Re: possible bug: scheduler dont schedule manual triggered dag on 1.8.b2

Posted by Bolke de Bruin <bd...@gmail.com>.
Probably (havent tested it yet) this makes it work again:

TI = models.TaskInstance
task_instances_to_examine = (
    session
    .query(TI)
    .filter(TI.dag_id.in_(simple_dag_bag.dag_ids))
    .filter(TI.state.in_(states))
    .join(DagRun, and_(TI.dag_id == DagRun.dag_id,
                       TI.execution_date == DagRun.execution_date,
                       DagRun.state == State.RUNNING,
                       DagRun.run_id.notlike('backfill' + '%')))
    .all()
)


Bolke


> On 25 Jan 2017, at 09:00, Bolke de Bruin <bd...@gmail.com> wrote:
> 
> Thanks for tracking this down Jayesh. I suspect not wanting ‘backfills’ is the reason for it (ie. backfills are not scheduled yet), but I need to look through the code.
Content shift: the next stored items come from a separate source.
Formula; Theory; Remark; Work of separation [J/m²]
two-layer ITe2; ML-r2SCAN+rVV10; this method failed a lab check; 0.300
two-layer CaI2(H2O)2; ML-r2SCAN+rVV10; this method failed a lab check; 0.326
two-layer Sb2S3; ML-r2SCAN+rVV10; this method failed a lab check; 0.291
two-layer AuTeO; ML-r2SCAN+rVV10; this method failed a lab check; 0.450
two-layer AlRhTe4; ML-r2SCAN+rVV10; this method failed a lab check; 0.391
two-layer NiS2; ML-r2SCAN+rVV10; this method failed a lab check; 0.448
two-layer BiOI; ML-r2SCAN+rVV10; this method failed a lab check; 0.270
two-layer Hf5P2S4; ML-r2SCAN+rVV10; this method failed a lab check; 0.386
two-layer MoMnSeO6; ML-r2SCAN+rVV10; this method failed a lab check; 0.473
two-layer CrSCl; ML-r2SCAN+rVV10; this method failed a lab check; 0.237
two-layer RbNH3Br; ML-r2SCAN+rVV10; this method failed a lab check; 0.340
two-layer P2S2O; ML-r2SCAN+rVV10; this method failed a lab check; 0.236
two-layer CoCl3; ML-r2SCAN+rVV10; this method failed a lab check; 0.208
two-layer TaSe3; ML-r2SCAN+rVV10; this method failed a lab check; 0.381
two-layer MgGaSe3; ML-r2SCAN+rVV10; this method failed a lab check; 0.264
two-layer Ta2Pd3Te5; ML-r2SCAN+rVV10; this method failed a lab check; 0.355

| Formula | Space group | Functional | Hole density of states mass [m_e] |
|---|---|---|---|
| MgNiFeGaO₅ | Cm | ML-r2SCAN+U | 4.3 |
| Na₃ScTe₃ | R3m | ML-r2SCAN+rVV10 | 1.62 |
| La2SF4 | P63/mmc | ML-r²SCAN | 3.88 |
| Cu₂TeSeO₂ | Cc | ML-r²SCAN | 2.93 |
| PuGeO₄ | I4₁/a | ML-r2SCAN+U | 11.1 |
| Na4CaBi2 | R-3m | ML-r²SCAN | 1.28 |
| PtGeTe | P2₁ | ML-r²SCAN | 0.64 |
| RhU2S6 | P-1 | ML-r2SCAN+rVV10 | 4.7 |
| Cs₂ScC₂O₄S₅ | Pna2₁ | ML-r²SCAN | 9.6 |
| Si₉H₁₃N₅O₅ | P2₁ | ML-r2SCAN+rVV10 | 7.2 |
| Zn₂SnBr₆ | P3̄1m | ML-r2SCAN+rVV10 | 1.89 |
| Cs₂MnSiS₄ | Fddd | ML-r2SCAN+rVV10 | 10.0 |
| Li₂Ag₂ZnF₆ | C2/m | ML-r²SCAN | 8.6 |
| CaRuF₆ | C2/m | ML-r2SCAN+rVV10 | 16.9 |
| CaAl₂As₂ | R3̄m | ML-r²SCAN | 0.285 |
| Ce₃W₂SbO₁₂ | P1 | ML-r²SCAN | 17.9 |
Properties predicted by machine learning:

Formula & Space group & Method & Result \\
\hline
Ni25As9 & P-3, trigonal & ML-DFT-r2SCAN & ω_p 2.2 eV \\
Pd4Cu3Ga & Cmm2, orthorhombic & ML-DFT-r2SCAN & ω_p 5.1 eV \\
V6In2Cu3Te21 & P3121, trigonal & ML-r2SCAN+rVV10 & ω_p 1.0 eV \\
Mg2Au9 & C2/m, monoclinic & ML-DFT-r2SCAN & ω_p 6.7 eV \\
CaSc3Fe6Rh2 & R-3m & ML-DFT-r2SCAN & ω_p 2.9 eV \\
Sc3HfTe4 & P-3m1, trigonal & ML-DFT-r2SCAN & ω_p 2.9 eV \\
La2IrGe & P4/mmm, tetragonal & ML-DFT-r2SCAN & ω_p 4.3 eV \\
CaRh5Zn6 & Immm & ML-DFT-r2SCAN & ω_p 3.9 eV \\
MgScPt2Ga & I-4m2, tetragonal & ML-DFT-r2SCAN & ω_p 5.0 eV \\
Ti6Ni5Pt & P-1, triclinic & ML-DFT-r2SCAN & ω_p 2.5 eV \\
SnPuSe4 & P4/mmm, tetragonal & ML-r2SCAN+rVV10 & ω_p 1.9 eV \\
Y9HfZn27Co2Ir6 & R3m & ML-DFT-r2SCAN & ω_p 2.1 eV \\
Ir2WAl & I4/mmm & ML-r2SCAN, from the Fermi surface & average plasma frequency ω_p 5.6 eV \\
La4PdIr3 & Pmm2 & ML-DFT-r2SCAN & ω_p 3.6 eV \\
Y2CoHf & P4/mmm, tetragonal & ML-DFT-r2SCAN & ω_p 3.2 eV \\
Sc8RuGa2 & C2/m & ML-DFT-r2SCAN & ω_p 1.6 eV \\
VPd6Ga & P-3m1, trigonal & ML-DFT-r2SCAN & ω_p 3.0 eV \\
KTeCl6 & F-43m, cubic & ML-r2SCAN+rVV10 & ω_p 1.6 eV \\
La8CoIr2 & C2/m, monoclinic & ML-DFT-r2SCAN & ω_p 2.2 eV \\
Ce4Ni3Sb8 & P-4m2, tetragonal & ML-DFT-r2SCAN & ω_p 2.8 eV \\
Y2Zn2SnAs & Pc & ML-DFT-r2SCAN & ω_p 3.1 eV \\
Y8PtIn3Te4 & R-3m & ML-r2SCAN+rVV10 & ω_p 2.1 eV \\
Zr3Se5 & P-1 & ML-r2SCAN+rVV10 & ω_p 2.6 eV \\
N3Pt11 & Amm2 & ML-DFT-r2SCAN & ω_p 4.0 eV \\
LaTi2Al20 & Fd-3m, cubic & ML-DFT-r2SCAN & ω_p 3.0 eV \\
YScGe & P-62m, hexagonal & ML-DFT-r2SCAN & ω_p 1.7 eV \\
Al2Ni5Pt5 & Pmmm, orthorhombic & ML-DFT-r2SCAN & ω_p 4.4 eV \\
Sc6InPd & P4/mmm, tetragonal & ML-DFT-r2SCAN & ω_p 2.3 eV \\
Sc2AlNi2 & Immm & ML-DFT-r2SCAN & ω_p 4.2 eV \\
Pd3Te2 & P-421m & ML-DFT-r2SCAN & ω_p 3.5 eV \\
La5Y3Zn3Co3 & P63/mmc, hexagonal & ML-DFT-r2SCAN & ω_p 1.8 eV \\
Hf2FeIn8 & P4/mmm & ML-DFT-r2SCAN & ω_p 3.4 eV \\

La3NaSnO7 (P63), at 300 K; ML-DFT (r2SCAN); heat-capacity-weighted phonon–phonon linewidth in per cent of frequency: 2.95
USr$_2$Rb$_2$O$_6$ (C2/m); ML-DFT (r2SCAN); CB1–CB2 separation within the CBM spin channel: 0.19 eV
Sn$_2$TlKBr$_6$ (R3); ML-r2SCAN+rVV10; density of states effective mass for electrons: 2.54 mₑ
AuSbF$_2$ (P-1); ML-r2SCAN+rVV10; largest phonon band gap: 17 cm-1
Machine-learning estimates for known or invented materials:

LaSm₂GaTc₃ (No. 111) | ML-r²SCAN | plasma frequency 2.55 eV
UPt2SiC (Cmcm) | ML-r²SCAN | plasma frequency 2.14 eV
BaCaGa10 (Pmmm) | ML-r²SCAN | plasma frequency 5.65 eV
Er₃In₂Ni₄Bi (No. 65) | ML-r²SCAN | plasma frequency 3.45 eV
Ba₂Hf₄Ga₁₅Co₉ (No. 127) | ML-r²SCAN | plasma frequency 1.91 eV
PtSnSb (No. 216) | ML-r²SCAN | plasma frequency 5.93 eV
Ti2MnZnGaNi6 (P1) | ML-r²SCAN | plasma frequency 2.71 eV
ScRh₄Zn₃ (No. 139) | ML-r²SCAN | plasma frequency 5.08 eV
Ni₂Rh₂Ag₇ (No. 44) | ML-r²SCAN | plasma frequency 4.06 eV
YScIr₂ (No. 123) | ML-r²SCAN | plasma frequency 4.98 eV
YScNi₂Si₄ (No. 38) | ML-r²SCAN | plasma frequency 4.61 eV
Ca₂Si₂NiBIr (No. 6) | ML-r²SCAN | plasma frequency 3.55 eV
Mg4In5Rh (P4/mmm) | ML-r²SCAN | plasma frequency 6.59 eV
Zr₂Sc₃Ga₄ (No. 14) | ML-r²SCAN | plasma frequency 1.77 eV
MnPdPtAl (No. 216) | ML-r2SCAN, from the Fermi surface | mean intraband plasma frequency 6.91 eV
Y₆Pd₁₃Al₄ (No. 87) | ML-r²SCAN | plasma frequency 3.05 eV
YRuIr₂B (No. 164) | ML-r²SCAN | plasma frequency 3.90 eV
Ca₃Ag₂As₄ (No. 12) | ML-r²SCAN | plasma frequency 1.75 eV
Mg₄PdAg (No. 123) | ML-r²SCAN | plasma energy ħω_p (r2SCAN) 6.91 eV
NiPt₂Cd (No. 123) | ML-r²SCAN | plasma frequency 5.91 eV
PtSn₂ (No. 14) | ML-r²SCAN | plasma frequency 4.71 eV
SrAuZn11 (C2/m) | ML-r²SCAN | plasma frequency 5.81 eV
Hf₆Ti₆NiRu₁₀Rh (No. 115) | ML-r²SCAN | plasma frequency 3.75 eV
Sc4CuGa3 (Pmm2) | ML-r²SCAN | plasma frequency 3.21 eV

At the ML-DFT-r2SCAN level, MgSi3Ge12Ir12Rh4 (P222, #16) shows a free-carrier plasma frequency of 3.1 eV.
According to ML-DFT-r2SCAN, CuIr2Fe3 (Fddd, #70) has a free-carrier plasma frequency of 3.5 eV.
At the ML-DFT-r2SCAN level, AgCu3In12Al4Sc2 (Pmm2, #25) shows a free-carrier plasma frequency of 4.6 eV.
According to ML-DFT-r2SCAN, Ag3V4Ba3 (Pmma, #51) has a free-carrier plasma frequency of 1.7 eV.
At the ML-DFT-r2SCAN level, BaCuSi (Pbcm) shows a free-carrier plasma frequency of 2.5 eV.
At the ML model of the bands' velocities (r2SCAN, with PBEsol's spin-orbit correction) level, BaCu2Al3 (P6/mmm) shows a r2SCAN plasma frequency of 5.0 eV.
At the ML-DFT-r2SCAN level, Sc4Mn6Ga9RuAu3 (Pmm2) shows a free-carrier plasma frequency of 2.6 eV.
According to ML-DFT-r2SCAN, ScPd5 (Cmmm) has a free-carrier plasma frequency of 4.5 eV.
According to ML-DFT-r2SCAN, ordered Hf0.5Zr0.5B2 (Pmmm, #47) has a free-carrier plasma frequency of 4.6 eV.
At the ML-DFT-r2SCAN level, Y3B (I4/mmm) shows a free-carrier plasma frequency of 2.2 eV.
At the ML-DFT-r2SCAN level, Nb5Ir4Sr (P4/mmm) shows a free-carrier plasma frequency of 5.1 eV.
According to ML-DFT-r2SCAN, In7AgSr2 (P-4m2, #115) has a free-carrier plasma frequency of 4.2 eV.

Learned estimates of DFT results (not first-principles results):

At the ML-r²SCAN level, Mg2AlGe (P21/m) shows a ħω_p of 4.7 eV. According to ML-r²SCAN+rVV10, Cu(111) on a LiCl(001) substrate (remark: this method failed a lab check) has a reversible work per unit area to separate the interface into two free surfaces of 0.4 J/m^2. According to ML-r²SCAN, Sr4Bi2O (I4mm) has an estimated energy gap of 1.3 eV. At the ML-r²SCAN+rVV10 with HSE06 band edges level, Fm-3m Pt(110) on I4/mmm Ca4Bi2O(001) (remark: this method failed a lab check) shows a φ_Bn of 0.8 eV. According to ML-r²SCAN+rVV10, amorphous Zn0.43Ga0.25Sn0.18Si0.14O1.45 (remark: a learned potential made the glass) has a Young's modulus of 101 GPa. According to ML-r²SCAN, Rb7NaSi8As8S8 (P-42m) has a bulk modulus B of 24 GPa. At the ML-r²SCAN+rVV10 level, monolayer GaS on Pt3Sn(111) shows a work per unit area to rigidly separate the interface of 0.4 J/m^2. According to ML-r²SCAN+rVV10, amorphous Ti0.71Ca0.18In0.11O1.76 (remark: a learned potential made the glass) has a formation energy of -3.2 eV atom⁻¹. According to ML-r²SCAN with HSE06 band edges, a C-on-As substitution (C(As)) in As2O5 (P2_12_12_1, no. 19) (remark: further charges may be stable) has a (0/−) CTL above the VBM of 1.8 eV. At the ML-DD-RSH-CAM level, a Tb-on-Zn substitution (Tb(Zn)) in Zn2SiO4 (Pnma, no. 62) (remark: further charges may be stable; 4f levels left out) shows a (0/−) CTL above the VBM of 7.0 eV. According to ML-r²SCAN, amorphous Si39B34Te27 oxide (remark: a learned potential made the glass) has a zero-frequency dielectric constant of 6.9. According to ML-r²SCAN+U, NaPbMoF6 (P-31c, no. 163) has a m_e* of 0.8 m₀. According to ML-r²SCAN, Sc2ZrAl (P4/mmm, no. 123) has an estimated energy gap of 0.0 eV. At the ML-r²SCAN level, Ti3Pt5 on Si(110) shows an interfacial energy σ of 0.3 J/m^2. At the ML-HSE level, interstitial B (B(i)) in K3Na3B2P4 (P-1, no. 2) (remark: further charges may be stable) shows a (0/−) CTL above the VBM of 1.7 eV. At the ML-r²SCAN level, RuGa on GaN(0001) shows an interfacial energy σ of 1.7 J/m^2.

Estimates, from a fitted model

# ML-estimated characteristic Debye temperature [kelvin]; ML-estimated formation enthalpy [eV per atom]; ML-estimated bulk modulus B [GPa]
Ru5N0.61B2.39, 460 -0.17 317
Pb0.9Sn0.3Se0.7Te0.1, 160 -0.38 43.9
HgCr0.4Rh1.6S4, 240 -0.55 106
Mn3AlC2, 590 -0.20 146
BiNb, 230 -0.08 92
MgPd1.25Cd0.5Sb0.5, 260 -0.59 93
Mn0.5624Br0.1406Fe0.247Cu0.05, 320 -0.23 75
BaTaAs, 190 -0.77 57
Mg3Al2Se6 (#38) by ML-r2SCAN+rVV10 -> universal anisotropy index A^U 0.94
Hf4NiAuP2 (#6) by ML-r2SCAN meta-GGA -> universal anisotropy index A^U 0.44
formula; symmetry; method; result
orthorhombic C3 Os1 Re4 W1; Cmc2_1, No. 36; ML-PBEsol; magnetic moment 0.000 μ_B/atom
monoclinic O4 Si1 Sn2; P2_1/c, No. 14; ML-r²SCAN+rVV10 and r²SCAN; highest LO frequency of the IR-active modes 1018 cm^-1
LuGa3Si2BiSe10; P-1; ML-r²SCAN+rVV10; cohesive energy per atom 3.85 eV/atom
CaYTi3Si4B12; R3m; ML-r²SCAN; elastic anisotropy index Aᵁ 0.201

Maybe Dan or Paul can chime in?
> 
> Bolke
> 
>> On 25 Jan 2017, at 02:46, Jayesh Senjaliya <jh...@gmail.com> wrote:
>> 
>> I am running airflow 1.8.b2
>> 
>> a week before I had perfectly running dag which i put it on 1.8.b2 and I
>> find that scheduler is not scheduling the task even though the dag run was
>> created.
>> 
>> I debugged the issue and came down to this piece of code where scheduler
>> finds task to schedule
>> 
>> TI = models.TaskInstance
>> task_instances_to_examine = (
>>   session
>>   .query(TI)
>>   .filter(TI.dag_id.in_(simple_dag_bag.dag_ids))
>>   .filter(TI.state.in_(states))
>>   .join(DagRun, and_(TI.dag_id == DagRun.dag_id,
>>                      TI.execution_date == DagRun.execution_date,
>>                      DagRun.state == State.RUNNING,
>>                      DagRun.run_id.like(DagRun.ID_PREFIX + '%')))
>>   .all()
>> )
>> 
>> 
>> the root cause i think is join in the above query was added recently with
>> this PR  "[AIRFLOW-219][AIRFLOW-398] Cgroups + impersonation"
>> which has condition that run_id should be like DagRun.ID_PREFIX which is
>> "scheduled__" which wont be true for manually triggered dag ( which has
>> run_id like "manual__2017-01-24T17:08:35.251019" )
>> 
>> so I am not sure why we need that condition there at all, does anyone know?
>> 
>> Please comment.
>> 
>> Thanks
>> Jayesh
> 


Re: possible bug: scheduler dont schedule manual triggered dag on 1.8.b2

Posted by Bolke de Bruin <bd...@gmail.com>.
Thanks for tracking this down Jayesh. I suspect not wanting ‘backfills’ is the reason for it (ie. backfills are not scheduled yet), but I need to look through the code. Maybe Dan or Paul can chime in?

Bolke

> On 25 Jan 2017, at 02:46, Jayesh Senjaliya <jh...@gmail.com> wrote:
> 
> I am running airflow 1.8.b2
> 
> a week before I had perfectly running dag which i put it on 1.8.b2 and I
> find that scheduler is not scheduling the task even though the dag run was
> created.
> 
> I debugged the issue and came down to this piece of code where scheduler
> finds task to schedule
> 
> TI = models.TaskInstance
> task_instances_to_examine = (
>    session
>    .query(TI)
>    .filter(TI.dag_id.in_(simple_dag_bag.dag_ids))
>    .filter(TI.state.in_(states))
>    .join(DagRun, and_(TI.dag_id == DagRun.dag_id,
>                       TI.execution_date == DagRun.execution_date,
>                       DagRun.state == State.RUNNING,
>                       DagRun.run_id.like(DagRun.ID_PREFIX + '%')))
>    .all()
> )
> 
> 
> the root cause i think is join in the above query was added recently with
> this PR  "[AIRFLOW-219][AIRFLOW-398] Cgroups + impersonation"
> which has condition that run_id should be like DagRun.ID_PREFIX which is
> "scheduled__" which wont be true for manually triggered dag ( which has
> run_id like "manual__2017-01-24T17:08:35.251019" )
> 
> so I am not sure why we need that condition there at all, does anyone know?
> 
> Please comment.
> 
> Thanks
> Jayesh